Spare parts usage has been light.......The Campagnolo chain lasted 7,000 miles. It has only used one mech' cable inner and a handlebar which fatigue cracked after 7,000 miles. Campagnolo transmission components are still good, as are the brakes and pads. The wheels are in as good a condition as they were in 2002 and have never needed spoke or bearing adjustment; the bearings are sealed cartridge items. The paintwork is fine with one exception: the paint has cracked by tension cracking over the aluminium head-tube, probably from the time when the bearing cups were drifed into the head-tube. This isn't an issue yet but it may alter secondhand values.

The complete bike is a pleasure to ride in the summer and the geometry just works a dream: after days of road-work on a budget 8-speed or flat-bar it generates a huge "Wow" and broad grin when I take it out.........and I am 60! Now that is what it is all about, and I am so grateful to Eddy Merckx.

Why do I keep it? I would like a carbon Aero' with a long reach and low stack height but they don't exist. At 140lb and medium build, I don't need a heavy box section frame with gorilla stiffness. Like many ordinary riders, I generate moderate torque and power but I have exceptional endurance. Efficiency at speed is the target. Current Aero' designs can't replace the Eddy Merckx Alu Sprint. The catalogues are filled with road bikes that succeed in pelotons where drafting is the norm. For everyday riders like myself, doing road-work, I am usually on my own in a solitary endeavour where air drag is unrelieved. I am usually with a 10lb backpack, so weight isn't an issue. I am not on a quiet Sunday potter-around. I am always doing a "PB". I am usually sprinting to 30mph on A-roads and in heavy urban traffic at 21 to 24mph. The riding done by everyday riders like myself isn't represented in the Tours; it isn't in the televised TdF or Vuelta. We don't ride in a bunch on narrow roads and crash. I don't wear a helmet.
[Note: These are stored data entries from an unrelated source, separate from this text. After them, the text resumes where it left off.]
Simulation summary

GeSb4Te4 in P-3m1 by r2SCAN+rVV10 → density of states at the Fermi energy 0.033 per eV per atom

First-principles data

Ta<sub>4</sub>BaLi<sub>3</sub>O<sub>12</sub> [Im-3, No. 204], V<sub>Li</sub><sup>×</sup>, 40-atom supercell by DFT-LDA (remark: doubtful: the average over energy may be far from the value at the Fermi level itself, and can even change the other way) => electronic density of states near the Fermi level (within about 0.4 eV) 0.105 states/eV per atom
YAuIn [P31m], neutral Y-on-In antisite, 27-atom cell by r2SCAN meta-GGA => electronic density of states near the Fermi level (within about 0.4 eV) 0.423 states/eV per atom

First-principles data

formula, space group, case, functional, remark, result
Nb1 Ni4, I4/m, -, MS1, -, density of states within about 0.2 eV of the Fermi level 1.172 states/eV per atom
Ag1 Nb3 Ru4, I4/mmm, -, DFT (PBEsol), -, density of states within about 0.2 eV of the Fermi level 0.379 states/eV per atom; shear modulus (Hill average) 94.69 GPa; Young's modulus (Hill average) 251.7 GPa; elastic constant C11 392.5 GPa; elastic constant C12 159.6 GPa; elastic constant C13 192.3 GPa
Ge3 Rh1 Sr1, I4mm, 2.5 GPa, vdW-DF2, -, density of states within about 0.2 eV of the Fermi level 0.404 states/eV per atom
Al1 As4 N1 Sb4, I-4, cell parameters taken from Sb4GaNAs4, DFT (PBEsol), -, density of states within about 0.2 eV of the Fermi level 0.212 states/eV per atom
Cr1 Mo3 Ta1 Zr1, R3m, -, HSE06 hybrid DFT, "doubtful: the average over energy may be far from the value at the Fermi level itself, and can even change the other way", density of states within about 0.2 eV of the Fermi level 0.421 states/eV per atom
L12 NbRu3, -, biaxially strained by -1.6% in the (111) plane, r2SCAN meta-GGA, -, "density of states within about 0.2 eV of the Fermi level 1.004 states/eV per atom; mean Fermi velocity 5.261 10⁵ m/s; energy relative to the unstrained cell 14.50 meV/atom; mean in-plane stress, positive in tension -10.39 GPa"
C1 Hf4 O3, P4/mmm, -, DFT (PBEsol), -, density of states within about 0.2 eV of the Fermi level 0.406 states/eV per atom
Ga2 N1 P1, P3m1, biaxially strained by +2.4% in the (10-10) plane, OFR2, "doubtful: the average over energy may be far from the value at the Fermi level itself, and can even change the other way", density of states within about 0.2 eV of the Fermi level 0.080 states/eV per atom
Ag5 Y1, F-43m, -, DFT (PBEsol), -, density of states within about 0.2 eV of the Fermi level 0.551 states/eV per atom
TiWSi4, F222, -, HSE12s, -, density of states within about 0.2 eV of the Fermi level 0.194 states/eV per atom
Ga2 Hf3 N2 Nb1, P3m1, -, BEEF-vdW, -, density of states within about 0.2 eV of the Fermi level 0.451 states/eV per atom
MgPt2In, Pmm2, -, DFT (PBEsol), -, density of states within about 0.2 eV of the Fermi level 0.268 states/eV per atom; mean Fermi velocity 10.32 10⁵ m/s; shear modulus (Hill average) 36.25 GPa; Young's modulus (Hill average) 100.8 GPa; Poisson's ratio (Hill average) 0.390; longitudinal speed of sound in a polycrystal 3.880 km/s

That is the brilliance of the Eddy Merckx Alu Sprint and Racing Classic, horizontal top-tube design bikes. It is a hugely desirable proven classic, that will probably evolve into an Eddy Merckx ETT but be appreciated in years to come for its contribution to road-riders on a budget.

Similar Products Used:

Carrera Valour 8 speed, £300 drop-bar budget racer.